Parameter Name Type Parameter Description Default Value
img_file list[str\|np.ndarray] | str | np.ndarray input image data (in the form of NumPy array) or input image path. If a group of images need to be predicted at once, the list contains the data or paths for those images (one element in the list for each image).
transforms paddlers.transforms.Compose | None Apply data transformation operators to input data. If None, the data transformation operators of trainer in the validation phase is used. None

Return format:

If img_file is a string or NumPy array, return a dictionary containing the following key-value pairs:

{"res_map": restored or reconstructed images of model output (arranged in format [h, w, c])}

If img_file is a list, return a list as long as img_file, where each item is a dictionary (key-value pairs shown above), corresponding in order to each element in img_file.

BaseSegmenter.predict()

**Directions**
1) Check each statement against the parameter excerpt, answering yes or no and quoting the deciding words exactly: (a) if transforms is None, the operators of trainer in the training phase are used; (b) if img_file is a list, the returned list has the same length as img_file; (c) the images under "res_map" are arranged in the order [c, h, w].
2) According to the parameter excerpt, what kind of object is returned if img_file is a string or NumPy array?
3) List the four column headings that make up the first line of the parameter excerpt, in order.

**Data provided**
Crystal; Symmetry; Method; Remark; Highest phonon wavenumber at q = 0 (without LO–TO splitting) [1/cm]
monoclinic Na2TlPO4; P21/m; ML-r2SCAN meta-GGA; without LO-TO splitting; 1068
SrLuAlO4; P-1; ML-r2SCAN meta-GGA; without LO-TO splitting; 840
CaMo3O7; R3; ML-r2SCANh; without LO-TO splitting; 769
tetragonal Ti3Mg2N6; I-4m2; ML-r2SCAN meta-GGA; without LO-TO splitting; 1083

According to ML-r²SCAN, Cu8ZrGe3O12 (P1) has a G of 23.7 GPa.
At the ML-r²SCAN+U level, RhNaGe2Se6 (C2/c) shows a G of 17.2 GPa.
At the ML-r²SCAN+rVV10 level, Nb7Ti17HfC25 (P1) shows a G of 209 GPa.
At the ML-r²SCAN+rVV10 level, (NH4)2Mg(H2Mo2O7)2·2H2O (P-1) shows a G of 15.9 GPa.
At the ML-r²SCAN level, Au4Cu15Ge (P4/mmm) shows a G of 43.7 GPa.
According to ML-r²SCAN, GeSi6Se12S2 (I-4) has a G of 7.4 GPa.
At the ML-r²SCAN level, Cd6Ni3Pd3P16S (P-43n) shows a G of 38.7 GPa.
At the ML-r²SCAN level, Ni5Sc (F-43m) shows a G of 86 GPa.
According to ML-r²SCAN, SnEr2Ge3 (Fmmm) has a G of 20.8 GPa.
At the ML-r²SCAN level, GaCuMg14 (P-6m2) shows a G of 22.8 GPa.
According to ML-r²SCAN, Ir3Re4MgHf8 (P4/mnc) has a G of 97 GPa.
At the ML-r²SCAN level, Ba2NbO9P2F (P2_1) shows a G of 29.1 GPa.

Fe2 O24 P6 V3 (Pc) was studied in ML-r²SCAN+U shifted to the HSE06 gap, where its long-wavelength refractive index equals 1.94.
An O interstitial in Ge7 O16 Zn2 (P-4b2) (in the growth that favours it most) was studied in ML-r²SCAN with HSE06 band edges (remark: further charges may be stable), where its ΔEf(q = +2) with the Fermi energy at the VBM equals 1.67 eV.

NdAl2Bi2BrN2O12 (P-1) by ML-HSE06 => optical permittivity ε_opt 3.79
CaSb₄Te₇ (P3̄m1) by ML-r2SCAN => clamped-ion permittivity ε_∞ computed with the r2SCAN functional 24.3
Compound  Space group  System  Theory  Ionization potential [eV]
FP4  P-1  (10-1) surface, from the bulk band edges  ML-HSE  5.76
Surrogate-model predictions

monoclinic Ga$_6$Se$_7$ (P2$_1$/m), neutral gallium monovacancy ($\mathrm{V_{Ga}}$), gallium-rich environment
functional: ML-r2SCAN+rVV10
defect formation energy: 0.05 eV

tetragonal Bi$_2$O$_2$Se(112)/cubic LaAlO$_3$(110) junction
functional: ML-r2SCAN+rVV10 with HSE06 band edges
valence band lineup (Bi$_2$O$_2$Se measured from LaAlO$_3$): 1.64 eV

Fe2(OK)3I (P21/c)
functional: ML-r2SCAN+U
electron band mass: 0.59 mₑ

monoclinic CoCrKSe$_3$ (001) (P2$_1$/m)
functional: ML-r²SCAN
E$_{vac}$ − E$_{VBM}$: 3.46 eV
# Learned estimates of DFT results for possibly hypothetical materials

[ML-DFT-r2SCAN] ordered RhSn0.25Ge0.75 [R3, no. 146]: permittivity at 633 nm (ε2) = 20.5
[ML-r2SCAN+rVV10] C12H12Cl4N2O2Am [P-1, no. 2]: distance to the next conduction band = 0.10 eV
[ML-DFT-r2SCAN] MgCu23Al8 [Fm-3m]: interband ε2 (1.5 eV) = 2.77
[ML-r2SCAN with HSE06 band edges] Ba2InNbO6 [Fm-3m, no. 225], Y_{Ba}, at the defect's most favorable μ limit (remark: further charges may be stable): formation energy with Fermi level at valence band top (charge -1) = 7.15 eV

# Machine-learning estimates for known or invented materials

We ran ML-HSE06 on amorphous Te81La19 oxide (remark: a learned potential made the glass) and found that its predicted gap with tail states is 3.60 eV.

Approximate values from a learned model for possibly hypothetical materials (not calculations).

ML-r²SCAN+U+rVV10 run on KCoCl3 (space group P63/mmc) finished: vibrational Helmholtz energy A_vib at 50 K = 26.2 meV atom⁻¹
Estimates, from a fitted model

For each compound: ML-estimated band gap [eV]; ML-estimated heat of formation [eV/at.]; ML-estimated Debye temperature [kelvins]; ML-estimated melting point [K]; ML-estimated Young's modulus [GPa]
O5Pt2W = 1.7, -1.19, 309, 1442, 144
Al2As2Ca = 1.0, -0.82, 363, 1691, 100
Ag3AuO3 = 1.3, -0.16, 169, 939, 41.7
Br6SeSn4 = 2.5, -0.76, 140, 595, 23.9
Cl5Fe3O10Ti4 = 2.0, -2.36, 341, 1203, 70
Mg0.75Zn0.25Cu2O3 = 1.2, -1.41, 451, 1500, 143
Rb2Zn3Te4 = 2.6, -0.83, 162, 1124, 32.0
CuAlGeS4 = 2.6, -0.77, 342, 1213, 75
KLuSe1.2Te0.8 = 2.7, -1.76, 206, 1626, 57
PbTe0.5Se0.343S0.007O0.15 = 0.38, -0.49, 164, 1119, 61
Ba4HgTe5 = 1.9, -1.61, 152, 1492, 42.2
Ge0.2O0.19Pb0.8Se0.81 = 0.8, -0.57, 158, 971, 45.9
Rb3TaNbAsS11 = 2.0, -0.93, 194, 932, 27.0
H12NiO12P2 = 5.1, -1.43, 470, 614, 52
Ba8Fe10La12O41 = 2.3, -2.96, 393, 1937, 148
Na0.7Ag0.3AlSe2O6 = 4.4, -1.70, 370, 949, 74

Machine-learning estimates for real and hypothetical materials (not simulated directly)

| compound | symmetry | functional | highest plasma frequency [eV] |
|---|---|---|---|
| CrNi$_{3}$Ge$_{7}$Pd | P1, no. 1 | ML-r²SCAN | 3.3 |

**Results for each task**
1)
(a) No: "the data transformation operators of trainer in the validation phase is used"
(b) Yes: "return a list as long as img_file"
(c) No: "arranged in format [h, w, c]"

2) A dictionary.

3)
Parameter Name
Type
Parameter Description
Default Value